Deep-in-the-money call buys back in May have outpaced gains in their respective underlying shares of Apple Inc. (AAPL)
On May 18, Investitute's proprietary programs found that 21,000 November $165 calls were purchased for $26.65 as part of a bullish roll-up from another in-the-money position, with shares at $186.85. Open interest in the strike before that session began was only 1,145 contracts, showing that this was clearly fresh buying.
Those investors likely purchased these calls to synthetically replicate a long position in the underlying shares of AAPL but with less capital laid out initially, with the potential for greater leverage and less risk than owning the stock outright.
Those November $165 calls traded for $58.55 Wednesday, more than two times their purchase prices. The stock rose more 19.4% in the same time frame, a huge move but still far below that of its options on a relative basis.
Long calls lock in the price where investors can buy a stock, letting them position for a rally at limited cost with the potential for significant leverage.
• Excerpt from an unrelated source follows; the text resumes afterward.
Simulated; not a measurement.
{"formula": "K2CaCdSb2", "space_group": "P-4m2", "property": "spin–orbit splittings at the band edges", "method": {"name": "r²SCAN with spin–orbit coupling", "program": "dft", "known_error": "In our tests on 11 semiconductors with no atom heavier than tellurium, r²SCAN's split-off energies were typically 5% under the measured ones (in Carrier and Wei, arXiv:cond-mat/0403409), while its gaps are usually too narrow, and its spin splittings have had only one test against measurement (Sakano et al., arXiv:1205.3005)."}, "notes": ["The bands, and so the gap, were made self-consistent with spin–orbit coupling, with no atom moved.", "The remaining notes are on the crystal's structure and ground state.", "Without spin–orbit coupling, a narrow gap in r²SCAN+rVV10 of a compound of Sb, Te, Hg or Tl can be too wide as well as too narrow.", "With spin–orbit coupling a gap in r²SCAN+rVV10 is usually too narrow, so it needn't be nearer the real one than the gap without."], "caution": "Some of these results are doubtful; see the notes after them.", "values": {"r²SCAN_gap_without_the_coupling_eV": 1.17, "r²SCAN_gap_with_the_coupling_eV": 1.01, "valence_top_at": "Z", "conduction_bottom_at": "Γ", "valence_spin_splitting_meV": 0, "valence_spin_splitting_coefficient_α_eV_Å": "under 0.05", "conduction_spin_splitting_meV": 0, "conduction_spin_splitting_coefficient_α_eV_Å": 0.22}, "structure": {"cell": {"a": 4.954, "c": 8.315}, "sites": [["K", "2g", 0, 0.5, 0.354], ["Ca", "1a", 0, 0, 0], ["Cd", "1b", 0.5, 0.5, 0], ["Sb", "2g", 0, 0.5, 0.7866]], "relaxed_in": "r²SCAN+rVV10", "starting_structure": "a calculated one from the Open Quantum Materials Database"}, "ground_state": {"method": "r²SCAN+rVV10", "program": "dft", "energy_above_hull_meV_per_atom": 0, "magnetic_order": "none"}, "notes_on_the_results": {"notes": ["Without the coupling, the valence edge at Γ has three levels within 315 meV. With it, the second pair of levels there lies 175 meV lower than the first, and the third 656 meV lower. The closest fit to one threefold level has a split-off energy of 494 meV. That doesn't count as a value, since levels so far apart may be unrelated, and fit by chance.", "Without the coupling, the conduction edge isn't a threefold level that lies clear of the other bands, so it gets no split-off energy.", "Spins at the valence edge: the band's two branches lie within 1 meV of each other. Near Z they have no splitting that is linear in k, or one with a coefficient under 0.05 eV Å. The fit gives about 0.027, which is too small to be resolved here.", "Spins at the conduction edge: the band's two branches lie within 1 meV of each other. Near Γ they part by 2αk, with a linear coefficient α of 0.22 eV Å across [0 0 1] and next to nothing along it. The spins turn the opposite way to k as k goes round the point, in Dresselhaus's pattern. Their component along any one axis makes up at most 50% of their squared length, with each direction of k weighted by its splitting squared. Rashba's pattern makes up 0% of the spins' squared length, with the same weights."]}, "run_times": {"this_property": ["r²SCAN single point, 2 runs (6 atoms): 4 s (75 k-points) and 7 s (192 k-points) on 4 vCPUs (AMD EPYC).", "r²SCAN single point with band energies, 2 runs (6 atoms, 75 k-points): 5 s (bands at 13 k-points) and 10 s (bands at 58 k-points) on 4 vCPUs (AMD EPYC).", "r²SCAN+SOC single point with band energies (6 atoms, 75 k-points, with a search for the band edges over many further k-points): 20 s on 16 vCPUs (AMD EPYC).", "Together these used 7.1 vCPU-minutes."]}}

They carry less risk than owning shares because the most that can be lost is the price of the options no matter how far the stock might fall.
Apple was up the morning of September 26 to an intraday high of $223.75 before pulling back to close down on the session by 0.8%, at $220.42. The iPhone and wearables manufacturer has outperformed the broader market with a slew of analyst upgrades, good earnings, and a new product cycle.